I try to write what I did, and I hope someone might point out problems in my process, wrong assumptions and so on.
First, how did I measure? I used htop
to find out that my memory is full and processes using my piece of code are using the most of it. To sum up memory of different threads and to get a more pretty output, I used http://www.pixelbeat.org/scripts/ps_mem.py which confirmed my observation.
I roughly estimated the theoretical consumption to get an idea which factor lies between the consumption and what it should be at least. It's 10. So I used valgrind --tool=massif
to analyze memory consumption. It shows, that at the peak of 350MB 250MB are used by something called xml_allocator
which stems from the pugixml
library. I went to the section of my code where I instantiate the pugi::xml_document
and put an std::cout
into the destructor of the object to confirm that it is released which happens pretty early in my program (at the end I sleep for 20s to have enough time to measure memory consumption, which stays 350MB even after the console output from the destructor appears).
Now I have no idea how to interpret that and hope that someone can help me where I make wrong assumptions or some such.
The outermost code snippet using pugixml
is similar to:
void parse( std::string filename, my_data_structure& struc )
{
pugi::xml_document doc;
pugi::xml_parse_result result = doc.load_file(filename.c_str());
for (pugi::xml_node node = doc.child("foo").child("bar"); node; node = node.next_sibling("bar"))
{
struc.hams.push_back( node.attribute("ham").value() );
}
}
And since in my code I don't store pugixml
elements somewhere (only actual values pulled out of it), I would doc
expect to release all resources when the function parse
is left, but looking on the graph, I cannot tell where (on the time axis) this happens.
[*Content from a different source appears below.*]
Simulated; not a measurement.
{"fragment": "CCCCC", "formula": "C5", "face": "Al₃Ti(110)", "about": "Part of a survey of atoms and small clusters of C, B, Si and P, some with N or O, which a precursor or co-reactant might leave in the thermal atomic layer deposition of Al3Ti on itself. The slab was cut from the crystal at rev-vdW-DF2's lattice (a = 3.833, c = 8.610 Å), and is 8.1 Å thick, with its lowest 57% of atoms held and Al outermost. In rev-vdW-DF2 it had the lowest surface energy of 23 endings of 9 low-index faces that aren't polar, each in its smallest cell, at chemical potentials midway between those of the film's equilibria with its two neighbouring solids. In rev-vdW-DF2's tests of this slab with Cl, CO and an adatom, a finer k-mesh than the energies' moved an energy of adsorption by up to 0.03 eV (1.9%), a wider cell (where the site was the same) by 0.007 eV (0.5%), and more held layers by 0.07 eV (4.5%), where the percentages are of those energies' mean size.", "method": "Plane-wave PAW DFT. rev-vdW-DF2 made the structures and vibrations, from starts that learned potentials proposed, and r²SCAN+rVV10, optB88-vdW and RPBE are single points on those structures. optB88-vdW is close kin to rev-vdW-DF2, so their agreement shows little, and RPBE has no dispersion, so it binds large fragments too weakly. A star marks what is adsorbed. Each fragment is alone in its cell on a clean face, where a film that grows is crowded and rough. Energies are electronic, with no zero-point energy unless they say so. The slab is Al66Ti18, with its lowest 48 atoms held, in a cell of 1.40 nm² by 22.5 Å, with a dipole correction. Its k-mesh is 2×2 shifted for structures and 3×3 shifted for energies, which are extrapolated from a Gaussian smearing of 0.2 eV. Each energy had a search for lower electronic states. rev-vdW-DF2's also tested for a magnet, and the other methods have spin only where it found one. Free molecules and solids were relaxed in rev-vdW-DF2 too, in cells and meshes of their own, and each method has one cutoff for them and the slab. Atoms count as bonded within 1.22 times the sum of their covalent radii plus 0.1 Å, and hollows of different stacking aren't told apart.", "search": "The learned potential PET-MAD relaxed 112 starts, which were made by docking it at random sites. It then tried 96 changes to the lowest. Another learned potential relaxed 144 more starts. DFT relaxed 5 of the proposed structures.", "known_errors": ["Against 9 binding energies of H, O and small molecules on Ru, Rh and Ir, derived from measurements, the mean absolute error was 0.33 eV (29% of the mean size) in rev-vdW-DF2, 0.49 (43%) in r²SCAN+rVV10, 0.33 (29%) in optB88-vdW and 0.29 (25%) in RPBE. In rev-vdW-DF2, all of them were too strong. RPBE's error is mostly that of NH₃ and two alkanes, which it binds too weakly or not at all. In rev-vdW-DF2, 7 differences between them of over 0.2 eV (0.61 on average) were 25% off, and 100% had the right sign. So rev-vdW-DF2 missed our pass mark (0.2 eV and 25%, with differences under 50% off and 85% right in sign). Trends between faces are barely tested. No measured case had a halogen, a precursor or a large ligand, or was on Mo or a compound.", "No measured case had B, Si, P, a bare cluster or a C–C scission, and the error in an energy of formation grows with each atom.", "A random 75 early fragments were searched again, about three times as hard and from another seed. In rev-vdW-DF2 that found a state over 0.1 eV lower (3% of a mean formation energy) in 6 of them, by at most 0.8 eV. The larger ones among them had had about 50 to 65 starts on PET-MAD, where later ones have 112."], "formation_energy_eV": {"reaction": "5 CH4(g) → CCCCC* + 10 H2(g)", "rev-vdW-DF2": 8.28, "r²SCAN+rVV10": 9.4, "optB88-vdW": 8.13, "RPBE": 10.02, "range": "1.89 eV, 21% of their mean size (1.27 eV without RPBE)", "signs": "agree"}, "formation_energy_per_atom_eV": {"rev-vdW-DF2": 1.66, "r²SCAN+rVV10": 1.88, "optB88-vdW": 1.63, "RPBE": 2.0}, "in_rev-vdW-DF2": {"bonded": "C to 2 Al and 1 Ti; C to 1 Al and 1 Ti (×2); C to 2 Al; C to 3 Al and 1 Ti", "bonds_to_the_slab_Å": {"C1–Al(s)": [1.88, 2.06], "C1–Ti(s)": [2.28], "C2–Al(s)": [2.15], "C2–Ti(s)": [2.22], "C3–Al(s)": [1.96], "C3–Ti(s)": [2.56], "C4–Al(s)": [2.1, 2.15], "C5–Al(s)": [2.01, 2.21, 2.24], "C5–Ti(s)": [2.08]}, "own_bonds_Å": {"C1–C2": 1.41, "C2–C3": 1.42, "C3–C4": 1.47, "C4–C5": 1.43}, "bader_charge_e": -5.61, "bader_charges_e": {"C1": -1.6, "C2": -0.68, "C3": -0.77, "C4": -0.91, "C5": -1.66}, "work_function_eV": {"clean": 4.3, "with_it": 4.35}, "d_band_centre_of_the_bonded_atoms_when_clean_eV": 1.23, "largest_move_of_a_slab_atom_Å": 0.57, "wavenumbers_cm-1": "256 292 312 352 415 440 514 568 585 603 702 932 1129 1159 1275", "poses_and_their_eV_above_it_on_the_structures_mesh": [["C to 2 Al and 1 Ti; C to 1 Al and 1 Ti (×2); C to 2 Al; C to 3 Al and 1 Ti", 0.0], ["C to 3 Al and 1 Ti (×2); C to 2 Al and 1 Ti; C to 1 Al and 1 Ti; C to 3 Al", 0.29], ["C to 2 Al and 1 Ti; C to 1 Al and 1 Ti; C to 1 Al; C to 2 Al; C to 3 Al and 1 Ti", 0.5]], "structure_Å": "C1 0.00 0.00 0.70; C2 0.24 1.38 0.89; C3 1.59 1.83 0.76; C4 2.66 0.86 0.52; C5 4.02 1.13 0.17; Ti(s) 0.30 1.05 -1.30; Al(s) -1.24 -1.30 0.13; Al(s) 1.71 -1.04 0.24; Al(s) -0.98 3.00 0.20; Al(s) 1.89 3.70 0.27; Al(s) 2.96 1.05 -1.55; Ti(s) 5.62 1.07 -1.15; Al(s) 4.41 -1.07 0.07; Al(s) 4.52 3.29 0.04"}, "run_times": ["a search for a fragment's poses with the learned potential PET-MAD (89 atoms): 408 s on 16 vCPUs (AMD EPYC).", "relaxations with a learned potential, and not DFT (89 atoms): 14 s on one shared H100.", "rev-vdW-DF2 relaxation of a slab, 6 runs (84 to 89 atoms): 22 to 140 s each on 16 vCPUs (AMD EPYC, Intel Xeon).", "rev-vdW-DF2 single point on a slab, with a search for lower electronic states, 3 runs (84 to 89 atoms): 23 to 437 s each on 16 vCPUs (AMD EPYC, Intel Xeon).", "r²SCAN+rVV10 single point on a slab, with a search for lower electronic states, 2 runs (84 to 89 atoms): 80 to 110 s each on 16 vCPUs (AMD EPYC).", "optB88-vdW single point on a slab, with a search for lower electronic states, 2 runs (84 to 89 atoms): 43 to 80 s each on 16 vCPUs (AMD EPYC).", "RPBE single point on a slab, with a search for lower electronic states, 2 runs (84 to 89 atoms): 31 to 77 s each on 16 vCPUs (AMD EPYC, Intel Xeon).", "rev-vdW-DF2 force constants of an adsorbate by finite differences in the DFT code (89 atoms): 1,316 s on 16 vCPUs (Intel Xeon)."]}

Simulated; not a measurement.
{"formula": "RuBi4I2", "space_group": "I4/m", "property": "large polarons", "method": {"name": "r²SCAN+rVV10, by Fröhlich's model and Feynman's solution of it, from the band masses, the Born charges and the vibrations at Γ, with the response to a field in r²SCAN", "program": "dft", "known_error": "In our tests on six simple semiconductors and halides, the electrons' coupling lay within 20% of the value that follows from measurements in five (listed by Devreese, arXiv:cond-mat/0004497) and was half of it in CuCl (whose measured phonon we took from memory), and holes, edges of d or f bands and compounds of Pb, Bi or Po weren't tested."}, "notes": ["Spin–orbit coupling is left out. Where an edge is made of the levels of Bi or I, other than s levels, it can change that carrier's mass severalfold, and the other values change with the mass.", "Masses are in electron masses, at the polar phonons' energy from each band edge, and α is the Fröhlich coupling. The model leaves out short-range forces, which can trap a carrier whatever its α.", "Here k is in the reciprocal vectors of the cell that is given."], "caution": "Some of these results are doubtful; see the notes after them.", "structure": {"cell": {"a": 11.89, "c": 6.785}, "sites": [["Ru", "4e", 0, 0, 0.2098], ["Bi", "8h", 0.0923, 0.177, 0], ["Bi", "8h", 0.3334, 0.4349, 0], ["I", "8h", 0.1066, 0.6446, 0]], "relaxed_in": "r²SCAN+rVV10", "starting_structure": "a calculated one from the Materials Project"}, "values": {"electron_frohlich_coupling": null, "electron_polaron_binding_meV": null, "electron_polaron_mass_m_e": null, "hole_frohlich_coupling": null, "hole_polaron_binding_meV": null, "hole_polaron_mass_m_e": null, "mean_longitudinal_polar_phonon_meV": null}, "ground_state": {"method": "r²SCAN+rVV10", "program": "dft", "energy_above_hull_meV_per_atom": 0, "magnetic_order": "none"}, "notes_on_the_results": {"notes": ["A polar vibration is so soft that the coupling depends on small errors in the forces. The lowest polar one lies at 36 cm⁻¹, and its kinetic energy is 79% I and 20% Bi. Adding (2.5 meV)² to the square of each vibration's energy changes the coupling by more than our limit of 8%.", "ε∞ is 11.44 and ε₀ is 19.3, and 1/ε∞ − 1/ε₀, as a mean over directions, is 0.0354. The longitudinal polar modes that screen most lie between 5 and 26 meV. One mean stands for them only roughly. Of all this, only ε∞ counts as a value.", "Electrons, at a point near k = (0.17, 0.17, 0): the conductivity mass is 0.74, and α uses ⟨√m⟩² = 0.93. Summed over the polar modes, α is 1.13, and with a mean phonon of 13 meV the length √(ħ/2mω) is 17.7 Å. The polaron is bound by 15.1 meV, and its mass is 0.95. With the band's anisotropy, the coupling is taken to add to the polaron's mass as α = 1.40 would in a round band. By direction and band, the masses run from about 0.47 to 5.9 or more, so one mass stands for them only roughly. None of these numbers for the electrons counts as a value, since they rest on that soft vibration.", "Holes, at the zone-boundary point k = (1, 0, 0): the conductivity mass is 2.8, and α uses ⟨√m⟩² = 6.9. Summed over the polar modes, α is 3.04, and with a mean phonon of 13 meV the length √(ħ/2mω) is 6.5 Å. The polaron is bound by 40.8 meV, and its mass is 16. With the band's anisotropy, the coupling is taken to add to the polaron's mass as α = 5.66 would in a round band. By direction and band, the masses run from about 1.0 to 42 or more, so one mass stands for them only roughly. The polaron's mass is unsure, since at so strong a coupling it rises steeply with any error in α, and the carrier may trap itself. None of these numbers for the holes counts as a value, since they rest on that soft vibration.", "With so narrow a calculated gap, ε∞ and a light band's mass can be far off, and the polarons' values with them.", "The remaining notes are on the crystal's structure and ground state.", "Spin–orbit coupling narrows the gap in r²SCAN+rVV10 little, if at all. In our tests on such compounds of Pb, Bi or Po, that gap was typically 20 to 30% narrower than HSE06's, which may itself be too wide."]}, "run_times": {"this_property": ["r²SCAN+rVV10 finite-difference Γ-point phonons with their ground state (14 atoms, 96 k-points): 3.9 min on 16 vCPUs (Intel Xeon).", "r²SCAN DFPT permittivity and Born charges with their ground state (14 atoms, 96 k-points, further k-points of its own for the field's response): 69 s on 16 vCPUs (AMD EPYC).", "r²SCAN+rVV10 single point with band energies, 2 runs (14 atoms, 45 k-points): 12 s (bands at 49 k-points) and 34 s (bands at 197 k-points) on 16 vCPUs (AMD EPYC).", "r²SCAN+rVV10 single point with band energies (14 atoms, 45 k-points, bands at 1 k-point): 20 s on 4 vCPUs (Intel Xeon).", "Together these used 95 vCPU-minutes."]}}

Your assumptions are incorrect.
Here's how to estimate pugixml memory consumption:
Depending on the density of nodes/attributes in your document, memory consumption can range from, say, 110% of the document size (i.e. 50 Mb -> 55 Mb) to, say, 600% (i.e. 50 Mb -> 300 Mb).
When you destroy pugixml document (xml_document dtor gets called), the data is freed - however, depending on the way OS heap behaves, you may not see it returned to the system immediately - it may stay in process heap. To verify that you can try doing the parsing again and checking that peak memory is the same after the second parse.